The result is a building that used to be filled with young hustlers trying to make it in the city, elderly queens with stories about San Francisco’s golden days, immigrant families, retired bus drivers and city workers who grew up just blocks away, single queers living with AIDS, now are half-empty or newly filled with young white straight professionals, art students, and people who are afraid of their neighbors. (Check out Joey Plaster’s Tenderloin oral histories project for some of these stories).

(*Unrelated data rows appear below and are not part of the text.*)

Neural-network predictions for materials that may not exist (not first-principles results)

We ran ML-r2SCAN meta-GGA on a neutral Pt monovacancy in Pt2Hg3 (P-3m1) (Pt-rich) and found that its E_f is 0.14 eV.

When a neutral O monovacancy in PbTi15O32 (P-4m2) (O-rich) is calculated with ML-r2SCAN meta-GGA, the E_f is 1.34 eV.

We ran ML-r2SCAN meta-GGA on a neutral N monovacancy in Sc4TiN5 (I4/m) (N-rich) and found that its E_f is 3.93 eV.

We ran ML-r2SCAN meta-GGA on a neutral O monovacancy in Ba10RuO11 (Immm) (O-rich) and found that its E_f is 5.06 eV.

When a neutral Sb monovacancy in RuRhSb2 (Pmc2_1) (Sb-rich) is calculated with ML-r2SCAN meta-GGA, the E_f is 3.52 eV.

We ran ML-r2SCAN meta-GGA on a neutral Co monovacancy in Mn4Co4Ni4GeSi3 (P4mm) (Co-rich) and found that its E_f is 0.75 eV.

When a neutral Si monovacancy in Ba3SiS5 (I4/mcm) (Si-rich) is calculated with ML-r²SCAN+rVV10, the E_f is 5.70 eV.

When a neutral As monovacancy in TiGeAs2 (P4_2/n) (As-rich) is calculated with ML-r2SCAN meta-GGA, the E_f is 1.75 eV.

We ran ML-r2SCAN meta-GGA on a neutral N vacancy in BaCa2N2 (P-3m1) (N-rich) and found that its E_f is 2.72 eV.

When a neutral Sn monovacancy in SnSi2S6 (C2/c) (Sn-rich) is calculated with ML-r2SCAN meta-GGA, the E_f is 2.74 eV.

We ran ML-r²SCAN+rVV10 on a neutral Se vacancy in Ir3ScSe6 (R-3) (Se-rich) and found that its E_f is 2.91 eV.

We ran ML-r2SCAN meta-GGA on a neutral Zn monovacancy in MgZn4Se5 (I-4) (Zn-rich) and found that its E_f is 4.02 eV.

We ran ML-r2SCAN meta-GGA on a neutral O vacancy in Ga15Co9O32 (C2/m) (O-rich) and found that its E_f is 4.21 eV.

When a neutral Rh monovacancy in CaRh2In2 (P4/mbm) (Rh-rich) is calculated with ML-r2SCAN meta-GGA, the E_f is 0.92 eV.

We ran ML-r2SCAN meta-GGA on a neutral Ca vacancy in CaSe2 (Fd-3m) (Ca-rich) and found that its E_f is 6.12 eV.

When a neutral O vacancy in Pb3KIr4O14 (R-3m) (O-rich) is calculated with ML-r2SCAN meta-GGA, the E_f is 0.29 eV.

We ran ML-r2SCAN meta-GGA on a neutral Au monovacancy in Au2RuTe3 (Cm) (Au-rich) and found that its E_f is 0.29 eV.

We ran ML-r2SCAN meta-GGA on a neutral Si monovacancy in In2SiO4F2 (Pnma) (Si-rich) and found that its E_f is 14.46 eV.

When a neutral Se vacancy in Mg6Cr5FeSe14 (Fdd2) (Se-rich) is calculated with ML-r2SCAN meta-GGA, the E_f is 3.10 eV.

We ran ML-r2SCAN meta-GGA on a neutral Zn vacancy in HfZn (Pm-3m) (Zn-rich) and found that its E_f is 1.84 eV.

When a neutral Ba monovacancy in Ba2PtTe (Fm-3m) (Ba-rich) is calculated with ML-r2SCAN meta-GGA, the E_f is 4.20 eV.

We ran ML-r2SCAN meta-GGA on a neutral Au monovacancy in Y5Au3 (I4/mcm) (Au-rich) and found that its E_f is 2.55 eV.

When a neutral Pd monovacancy in Pd4Cu5 (R3m) (Pd-rich) is calculated with ML-r2SCAN meta-GGA, the E_f is 1.22 eV.

When a neutral Ag vacancy in ScAg4Sn (P6/mmm) (Ag-rich) is calculated with ML-r2SCAN meta-GGA, the E_f is 0.40 eV.

We ran ML-r2SCAN meta-GGA on a neutral N monovacancy in Y5NbN6 (C2/m) (N-rich) and found that its E_f is 3.86 eV.

When a neutral B monovacancy in Mn2AlB2 (Cmmm) (B-rich) is calculated with ML-r2SCAN meta-GGA, the E_f is 1.47 eV.

When a neutral P monovacancy in ScCoP (Pnma) (P-rich) is calculated with ML-r2SCAN meta-GGA, the E_f is 4.34 eV.

We ran ML-r2SCAN meta-GGA on a neutral Ce monovacancy in Ca3CeH9 (P3m1) (Ce-rich) and found that its E_f is 4.21 eV.

When a neutral Se monovacancy in AcLaSe3 (Pnma) (Se-rich) is calculated with ML-r2SCAN meta-GGA, the E_f is 3.65 eV.

When a neutral C monovacancy in TiVGaC (P-6m2) (C-rich) is calculated with ML-DFT (PBEsol), the E_f is 3.13 eV.

When a neutral Sr monovacancy in Sr6La5Y4Nb5 (I4mm) (Sr-rich) is calculated with ML-r2SCAN meta-GGA, the E_f is 1.11 eV.

When a neutral N monovacancy in Ca3AsN (Imma) (N-rich) is calculated with ML-r2SCAN meta-GGA, the E_f is 3.72 eV.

BeNbPt in Pnma
functional: ML-r²SCAN
bulk modulus: 216 GPa

Ba2O3Sn in P21/c
functional: ML-r²SCAN+rVV10
mean electron effective mass: 0.9 m_e

AlBGaN3 in Cc
functional: ML-r²SCANh
static dielectric constant: 9

Se2Si in P-3m1, neutral missing selenium atom (v_Se), μ_Se at the Se-rich limit
functional: ML-r²SCAN+rVV10
formation energy: 1.5 eV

{"formula": "BiCrO3", "sg": "Ima2", "xc": "ML-r²SCAN", "ε(0)": 40}
{"formula": "AgCuAl2Te4", "sg": "I-4", "xc": "ML-r²SCAN and r²SCAN+rVV10", "ε(0)": 10}
{"formula": "monoclinic FH2O2Ru", "sg": "P2_1/m", "xc": "ML-r²SCAN+rVV10 and HSE06", "ε(0)": 8}
{"formula": "monoclinic H35Pb2C27NCl4O5", "sg": "C2/c", "xc": "ML-r²SCAN and r²SCAN+rVV10", "ε(0)": 5.9}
According to ML-r2SCAN, orthorhombic Se₃PtAu (space group Cmmm, no. 65) has a N(EF) with SOC of 0.287 per eV per atom.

compound	functional	remark	electron Schottky barrier [eV]
P63/mmc Zr(10-11) on Fdd2 PdF4(100)	ML-r2SCAN+rVV10 with HSE06 band edges	this method failed a lab check	0.90
cubic PtAl(111) contact to rhombohedral GaGeTe(0001)	ML-r2SCAN+rVV10 with HSE06 band edges	this method failed a lab check	0.34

ML-r2SCAN gives the (1-11) surface of Zn5Ga10Ge5As6P14 (P1) an E_surf of 0.88 J/m2.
Within ML-r²SCAN with HSE06 band edges, Sc₃FeC₄/diamond(111) (remark: this method failed a lab check) is found to have an Ec − EF at the interface of 4.2 eV.
Within ML-r²SCAN with HSE06 band edges, YGa/AlSb(110) (remark: this method failed a lab check) is found to have an Ec − EF at the interface of 0.7 eV.
ZrRu2 on 4H-SiC(0001) was studied in ML-r²SCAN with HSE06 band edges (remark: this method failed a lab check), where its Ec − EF at the interface equals 1.1 eV.
Within ML-r²SCAN with HSE06 band edges, Hf₂Ga₃/Ge(001) (remark: this method failed a lab check) is found to have an Ec − EF at the interface of 0.5 eV.
NbRh/O-terminated diamond(001) was studied in ML-r²SCAN with HSE06 band edges (remark: this method failed a lab check), where its Ec − EF at the interface equals 3.2 eV.
Within ML-r²SCAN with HSE06 band edges, CoSn₂/Si(110), with interfacial Te (remark: this method failed a lab check) is found to have an Ec − EF at the interface of 0.4 eV.
ErAs/Si(001) was studied in ML-r²SCAN with HSE06 band edges (remark: this method failed a lab check; 4f levels left out), where its Ec − EF at the interface equals 0.3 eV.
Within ML-r²SCAN with HSE06 band edges, ZrRu on ZnO(0001) (remark: this method failed a lab check) is found to have an Ec − EF at the interface of -0.7 eV.
Within ML-r²SCAN with HSE06 band edges, NbPd₃/CdZnTe₂(001) (remark: this method failed a lab check) is found to have an Ec − EF at the interface of 0.8 eV.
Within ML-r²SCAN with HSE06 band edges, LaIr2 on AlN(0001) (remark: this method failed a lab check) is found to have an Ec − EF at the interface of 3.0 eV.
Be₅Au/AlGaSb₂(001) was studied in ML-r²SCAN with HSE06 band edges (remark: this method failed a lab check), where its Ec − EF at the interface equals 0.5 eV.
Zr₂Cu/GaN(0001) was studied in ML-r²SCAN with HSE06 band edges (remark: this method failed a lab check), where its Ec − EF at the interface equals 1.0 eV.
ZrPt₃/In₂AsP(001) was studied in ML-r²SCAN with HSE06 band edges (remark: this method failed a lab check), where its Ec − EF at the interface equals 0.0 eV.
Within ML-r²SCAN with HSE06 band edges, Sc on ZnO(0001) (remark: this method failed a lab check) is found to have an Ec − EF at the interface of 0.1 eV.
Within ML-r²SCAN with HSE06 band edges, ScNiGa₂/GaAs(110) (remark: this method failed a lab check) is found to have an Ec − EF at the interface of 0.4 eV.
Within ML-r²SCAN with HSE06 band edges, PtSn/ZnO(101̄0) (remark: this method failed a lab check) is found to have an Ec − EF at the interface of 0.1 eV.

formula	functional	interfacial energy per unit area (γ_int) [J/m²]
film of RhTe on AlGaSb2 (110)	ML-r²SCAN	-0.01
film of MgAu on Ge (111)	ML-r²SCAN	0.69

Compound; Functional; Remark; Electron Schottky barrier [eV]
Fd-3m LiGa(110) on Fm-3m MgS(100); ML-r2SCAN+rVV10 with HSE06 band edges; this method failed a lab check; 1.24
I4/mmm Mn2Au(103) on P-4m2 Ga2AsP(100) [zincblende (110)]; ML-r2SCAN+rVV10 with HSE06 band edges; this method failed a lab check; 0.96
I4/m Nb5Te4(110) on P212121 Ag2GeO3(010); ML-r2SCAN+rVV10 with HSE06 band edges; this method failed a lab check; -0.02
I41/amd Mo2N(001) on Fm-3m CaS(100); ML-r2SCAN+rVV10 with HSE06 band edges; this method failed a lab check; 0.52
P41212 Ti5Si4(001) on Immm Sr2PdO3(001); ML-r2SCAN+rVV10 with HSE06 band edges; this method failed a lab check; 0.45
Pd2B(110) on SnO(001), lattice match 2; ML-r2SCAN+rVV10 with HSE06 band edges; this method failed a lab check; -0.19
Sr3SnO(100) on SrMg2As2(10-11), lattice match 3; ML-r2SCAN+rVV10 with HSE06 band edges; this method failed a lab check; 0.45
NbAs2(20-1) on CaH2(011); ML-r2SCAN+rVV10 with HSE06 band edges; this method failed a lab check; 1.77
Nb3Ge(111) on BaCu2Se2(001); ML-r2SCAN+rVV10 with HSE06 band edges; this method failed a lab check; 1.03
P-3m1 Ta2C(0001) on P63/mmc BN(0001); ML-r2SCAN+rVV10 with HSE06 band edges; this method failed a lab check; 2.35
Al(111) on CuNbO3(021); ML-r2SCAN+rVV10 with HSE06 band edges; this method failed a lab check; 0.37
TiAlN2(001) [rock salt (100)] on BaZnOS(010); ML-r2SCAN+rVV10 with HSE06 band edges; this method failed a lab check; 0.10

Estimates, from a fitted model

# ML-estimated bandgap [electronvolts]; ML-estimated energy of formation [eV atom⁻¹]; ML-estimated bulk modulus [GPa]; ML-estimated atomic volume [Å³ per atom]
BaCuAsSe3 1.64 -0.9 32.4 26.5
Cr₂Ge₀.₁S₂.₉ 1.06 -0.9 76 16.73
KEu₀.₉₅Nd₀.₀₅GeS₄ 1.73 -1.4 28.1 25.5
RbMnZn₃Sb₃ (rubidium manganese zinc antimonide) 0.56 -0.28 32.3 26.7
Rb₀.₄K₁.₆SnAs₂S₆ 1.96 -0.69 21.7 26.0
Ca₃Tl₄W₂Cl₁₈ (calcium thallium tungsten chloride) 2.25 -1.6 18.8 28.2
ONBr 2.93 0.08 8.7 21.5
AlAgGe3S8 2.89 -0.61 31.9 22.9
LiMgP0.9V0.1O4 4.39 -2.8 94 10.23
NaGaSe₂ (sodium gallium selenide) (space group C2/c) 2.84 -1.0 30.2 24.9
Cu₀.₈Ag₀.₂Hg₂GaTe₄ 0.41 -0.24 43.4 30.2
Sr3MoO6 (space group P21/c) 2.80 -2.9 113 14.52
CsTiPO₅ (space group Pna2₁) 3.33 -2.9 80 14.70
Cd₃.₆Hg₀.₄GeS₆Co₀.₀₀₅ 2.40 -0.64 46.3 23.5
Mn₀.₈₉Fe₀.₁₁Al₂O₄ (manganese iron aluminum oxide) 4.44 -3.1 200 9.91
CdCr₄Sb₄Se 0.42 -0.17 66 22.5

compound & symmetry & system & theory & remark & defect's formation energy in mid-gap, under the growth that favours it [eV] \\
\hline
rhombohedral Li2TaAsO6 & R3 & antisite Li on the As sublattice & an ML model of the study of a defect (r2SCAN, against HSE06's band edges) & further charges may be stable & 3.9 \\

Neural-network predictions for known or invented materials (not simulated directly).

ML-DFT (r2SCAN) run on (001) Zr4SiAs surface [P4/mcc] finished: WF = 4.17 eV
ML-DFT (r2SCAN) run on (11-22) Sr2Pr3Ge3 surface [P6_3/mcm] finished: WF = 2.93 eV
ML-DFT (r2SCAN) run on (102) AuGeSb2 surface [I-42d] finished: WF = 4.63 eV
ML-DFT (r2SCAN) run on (012) Y2P surface [Pnma] finished: WF = 3.15 eV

CitiSTOP is a coalition of tenant activists, from the Central City SRO Collaborative to the Tenant’s Union to St Peter’s, who condemn the corporate tactics of Citi Apartments and are fighting to build grassroots power among the residents of this city and to show all of San Francisco’s landlords that Citi Apartments’ gentrifying tactics don’t pay.

Queers NOT Condos Flyer

For the last couple of years, we have been excited to be part of the CitiSTOP campaign, doing the work of door-to-door outreach. Talking to our neighbors in Citi Apartments buildings in the Tenderloin, Mission, and Western Addition, we have started to build, together, a coalition of long-term central city residents, queers, activists, and angry Citi tenants who aren’t going to take it anymore.

Check out our website here. Get involved. Email us at citistop@gmail.com.

P.S. We’re winning!

Citi Apartments recently gave over 50 buildings back to the bank to avoid foreclosure, and now another bank is pushing to foreclose on 23 more. By staying in our apartments, working together, and speaking up about Citi’s behavior, we’ve torn the legs out from under Citi’s fragile business model. They’re seeing that they can’t make their profits on our backs— this is OUR city.